Template and paste imports
Section titled “Template and paste imports”Templates, remote templates, copied elements, and converted layouts can bring global classes with them.
When Bricks inserts content that references imported classes, it must keep the element’s class references valid. If the imported class is identical to an existing class, Bricks can map the imported class to the existing one. If the class differs, Bricks can route the class through the import review workflow.
This is why reviewing class imports matters: accepting a class can change the class library, while mapping a class can make the inserted content reuse an existing local class.
Generated CSS lifecycle
Section titled “Generated CSS lifecycle”Bricks does not output every class record on every page just because it exists in the Class Manager.
Global class CSS is generated for classes that are used by elements in the current rendered context. Bricks also generates class CSS per element type so element-specific controls can output the correct selectors for that class.
This has a few practical effects:
- An unused class can exist in the Class Manager without producing frontend CSS on a page.
- A class with no styles can be assigned but may not output useful CSS.
- A class can output different generated rules depending on the element types that use it.
- If a site uses external CSS files, class changes may require Bricks to regenerate CSS files.
Conflict detection while saving
Section titled “Conflict detection while saving”If global class synchronization/conflict checking is enabled, Bricks can detect when another user changed global classes after your builder session loaded.
The save flow can report:
- Classes added by another user.
- Classes modified by another user.
- Classes deleted or trashed by another user.
- True conflicts where both your session and another session changed the same class.
Resolve the notification before continuing. This protects shared class systems on teams.
Best practices
Section titled “Best practices”- Use clear class names that describe purpose, not only appearance.
- Keep foundational classes locked once they are stable.
- Use categories for large systems such as layout, typography, buttons, cards, utilities, and components.
- Avoid deleting classes based only on the current page’s usage filter.
- Review imports before accepting them on client sites.
- Keep utility classes small and predictable.

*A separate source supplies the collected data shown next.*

Hf 1.053 1.279 20.801
O 9.606 1.201 20.87
O 3.441 0.624 20.984
O 8.157 6.092 21.057
Hf 7.643 1.418 21.219
O 2.448 5.052 21.233
O 4.754 7.965 21.246
O 1.961 8.266 21.451
O 7.649 3.445 21.632
O 5.489 2.123 21.818
O 0.081 4.228 21.848
O 5.389 5.461 21.937
O 9.97 7.752 22.109
O 7.024 8.386 22.407
O 1.733 1.84 22.648
Hf 9.38 5.736 22.7
Hf 3.978 1.329 22.997
Hf 6.082 3.931 22.981
O 7.86 0.588 23.052
Hf 1.844 4.231 23.189
O 3.809 3.496 23.28
Hf 1.319 8.087 23.415
Hf 5.063 8.159 23.354
O 4.918 10.102 23.396
O 0.836 5.98 23.468
Hf 8.59 8.92 23.545
O 10.436 9.785 23.491
O 3.268 7.15 23.719
O 7.947 4.74 23.759
O 2.328 9.926 24.106
O 5.819 2.294 24.345
O 8.916 7.067 24.318
Hf 0.778 0.96 24.401
O 0.735 3.13 24.695
O 5.639 4.823 24.836
O 6.308 7.358 24.789
Hf 7.341 1.053 25.015
O 3.362 1.635 25.002
O 2.638 4.742 25.241
O 7.732 9.559 25.213
O 9.481 1.042 25.447
Hf 7.535 5.824 25.439
Hf 4.329 3.46 25.533
O 1.261 7.625 25.494
O 4.322 8.493 25.54
Hf 3.046 6.753 25.744

A periodic stack of oxide and electrode (Cr21Hf42Mo61O84), relaxed in r2SCAN:
208
Lattice="10.5 0 0 0 10.5 0 0 0 26.0464" pbc="T T T"
Hf 3.577 7.068 0.12
O 1.673 1.499 0.444
Hf 7.625 7.158 0.369
O 9.356 5.938 0.737
O 3.299 9.035 0.746
O 7.557 10.228 0.812
O 9.441 2.872 0.978
O 1.733 6.552 1.008
O 5.615 7.707 1.105
O 5.222 2.86 1.209
O 4.252 5.319 1.181
Hf 7.387 1.788 1.324
O 6.983 5.384 1.43
Hf 5.124 9.76 1.531
Hf 9.424 9.531 1.833
O 3.554 0.993 1.909
O 0.996 9.719 1.874
Hf 9.027 4.535 2.084
O 8.037 7.99 2.278
O 8.866 0.749 2.69
O 5.997 0.861 2.725
O 7.595 3.188 2.739
Hf 2.238 5.511 2.655
Hf 5.574 6.013 2.753
O 2.705 3.579 2.92
O 3.759 6.898 2.92
Hf 4.435 2.623 3.091
O 0.32 4.595 3.075
Hf 2.332 0.042 3.269
O 4.322 9.454 3.424
O 5.477 4.278 3.89
O 8.147 5.592 3.917
O 9.748 8.876 3.913
O 1.06 1.335 4.017
O 5.901 7.298 4.285
Hf 7.901 7.756 4.279
O 3.859 1.318 4.479
O 2.127 6.16 4.536
Hf 0.861 3.227 4.559
Hf 8.728 0.805 4.666
O 9.301 2.791 4.744
O 2.016 9.011 4.671
O 7.324 9.696 4.705
Hf 5.528 0.164 4.8
Hf 7.389 3.745 4.771
Hf 3.756 7.792 4.789
O 6.9 1.775 5.117
O 2.6 3.556 5.635
Hf 0.298 8.718 5.691
O 4.51 9.349 5.942
O 9.963 0.029 6.029
O 8.783 7.656 6.143
O 0.321 4.369 6.312
O 3.915 6.633 6.435
Hf 2.248 5.407 6.512
O 7.789 4.526 6.551
O 0.783 6.956 6.589
Hf 9.422 5.757 6.809
Mo 3.789 0.007 7.436
Mo 3.212 2.665 7.367
Mo 0.052 0.211 7.994
Mo 8.027 8.204 8.165
Cr 4.323 6.404 8.289
Mo 5.39 1.698 8.531
Mo 0.512 3.999 8.564
Mo 7.954 4.094 8.629
Mo 1.034 7.046 8.698
Cr 1.667 1.824 8.855
Mo 2.095 9.515 8.986
Mo 7.608 0.235 9.061
Cr 2.968 4.189 9.176
Cr 5.186 4.443 9.213
Mo 5.121 9.267 9.232
Cr 6.214 7.02 9.44
Mo 9.564 2.03 9.506
Mo 9.184 6.394 9.583
Cr 9.584 9.317 9.622
Cr 3.578 1.225 9.954
Cr 3.32 7.43 9.961
Cr 7.096 2.675 10.206
Mo 1.367 5.579 10.855
Cr 4.332 5.684 10.929
Mo 0.922 0.216 11.006
Mo 5.828 0.467 11.016
Mo 7.621 8.47 11.048
Cr 4.687 3.106 11.07
Mo 7.004 5.253 11.116
Mo 9.472 4.014 11.227
Mo 0.875 8.055 11.305
Mo 1.345 2.773 11.382
Mo 8.887 0.886 11.725
Mo 3.177 9.551 11.669
Mo 5.277 7.893 11.867
Mo 9.444 6.631 12.255
Cr 3.098 4.29 12.437
Mo 6.862 2.538 12.597
Mo 3.831 1.377 12.781
Mo 3.043 6.929 12.893
Mo 9.049 9.21 13.246
Cr 9.596 2.707 13.348
Mo 5.623 5.214 13.28
Mo 6.438 9.973 13.272
Cr 7.332 7.152 13.445
Cr 8.37 4.799 13.519
Mo 0.932 0.624 13.594
Mo 0.89 5.303 13.693
Cr 1.748 2.976 13.95
Cr 4.535 3.166 14.056
Mo 0.938 8.405 14.101
Mo 3.601 9.709 14.264
Cr 8.537 1 14.495
Mo 5.143 7.564 14.66
Mo 7.164 3.127 14.976
Mo 9.584 6.798 15.053
Mo 3.486 5.065 15.209
Mo 5.788 0.933 15.339
Cr 0.366 1.655 15.594
Mo 9.56 3.843 15.617
Mo 7.274 8.889 15.572
Mo 3.2 1.863 15.757
Mo 2.688 7.55 15.751
Mo 7.156 5.902 15.934
Mo 9.668 9.696 15.958
Cr 1.42 4.167 16.093
Mo 1.767 10.265 16.36
Mo 5.275 3.839 16.607
Cr 4.491 9.68 16.761
Mo 8.336 1.206 17.001
Mo 5.012 7.04 17.151
Mo 0.584 7.936 17.23
Mo 9.833 5.47 17.464
Mo 0.833 2.554 17.73
Mo 7.617 4.082 17.714
Mo 8.115 7.393 17.651
Mo 5.498 1.595 17.785
Mo 1.963 5.847 17.854
Mo 6.764 9.795 17.904
Mo 3.269 3.621 18.073
Mo 3.128 8.614 18.272
Mo 3.05 0.954 18.444
O 9.627 1.767 18.72
O 0.678 8.707 19.182
Hf 0.32 0.138 19.335
O 7.681 3.689 19.811
Hf 7.88 1.702 19.853
O 6.074 5.98 19.947
O 6.65 9.313 19.937
O 5.88 1.313 19.994
O 1.994 5.957 20.009
O 3.641 4.161 20.116
Hf 4.176 6.237 20.164
O 8.724 7.444 20.179
O 3.901 8.264 20.162
Hf 0.274 7.044 20.261
O 3.383 0.819 20.475
O 9.056 10.493 20.533
Hf 1.471 3.996 20.678
Hf 7.851 5.489 20.771
Hf 4.861 9.908 20.813
O 10.012 5.242 20.933
Hf 4.611 2.587 20.97
O 0.965 0.378 21.273
Hf 7.886 8.813 21.441
O 0.049 2.865 21.611
O 1.061 7.88 21.822
O 7.853 1.712 21.908
O 2.856 2.804 22.138
O 7.303 6.945 22.201
O 5.595 3.654 22.281
O 4.078 6.446 22.297
Hf 9.829 1.075 22.355
O 5.994 9.073 22.418
O 4.801 0.987 22.497
O 1.599 4.912 22.507
O 3.361 9.456 22.482
Hf 2.488 0.807 22.557
O 8.037 4.39 22.585
Hf 9.991 4.521 23.046
O 9.001 9.697 23.001
Hf 2.507 7.692 23.069
Hf 7.05 2.713 23.472
O 9.901 6.445 23.638
Hf 5.887 6.989 23.611
Hf 3.25 4.408 23.674
O 0.849 0.976 23.827
O 9.276 2.462 23.923
Hf 5.123 10.152 24.033
O 6.961 0.68 24.177
O 4.34 8.172 24.473
O 3.184 0.425 24.614
O 4.811 3.087 24.646
O 2.33 6.18 24.59
O 4.651 5.628 24.704
O 1.381 8.434 24.724
O 6.929 8.443 24.814
O 7.023 5.875 24.948
Hf 8.367 9.899 24.893
O 2.335 3.265 24.986
O 0.13 4.46 25.017
Hf 0.279 6.555 25.356
Hf 0.217 2.486 25.459
O 7.22 3.002 25.621
O 9.983 0.213 25.946
Hf 5.79 4.43 25.937
Hf 1.551 10.059 25.896
O 5.194 0.443 25.983
Hf 3.657 1.937 25.992
O 9.345 8.28 26.011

- Avoid creating several classes that set the same property in conflicting ways.
Troubleshooting
Section titled “Troubleshooting”A class is in the manager but has no visible effect
Section titled “A class is in the manager but has no visible effect”Check whether the class is assigned to an element, has styles, and is not overridden by element ID styles or custom CSS.
I cannot edit a class
Section titled “I cannot edit a class”The class may be locked, your user role may not have the required permission, or the Class Manager may be disabled.
I restored a class and its name changed
Section titled “I restored a class and its name changed”That can happen when a class with the same name already exists. Rename the restored class if you need a different convention.
Imported content does not look like the source site
Section titled “Imported content does not look like the source site”Check whether imported classes were accepted, mapped to local classes, or rejected. Also check whether required variables, color palettes, or theme styles were imported.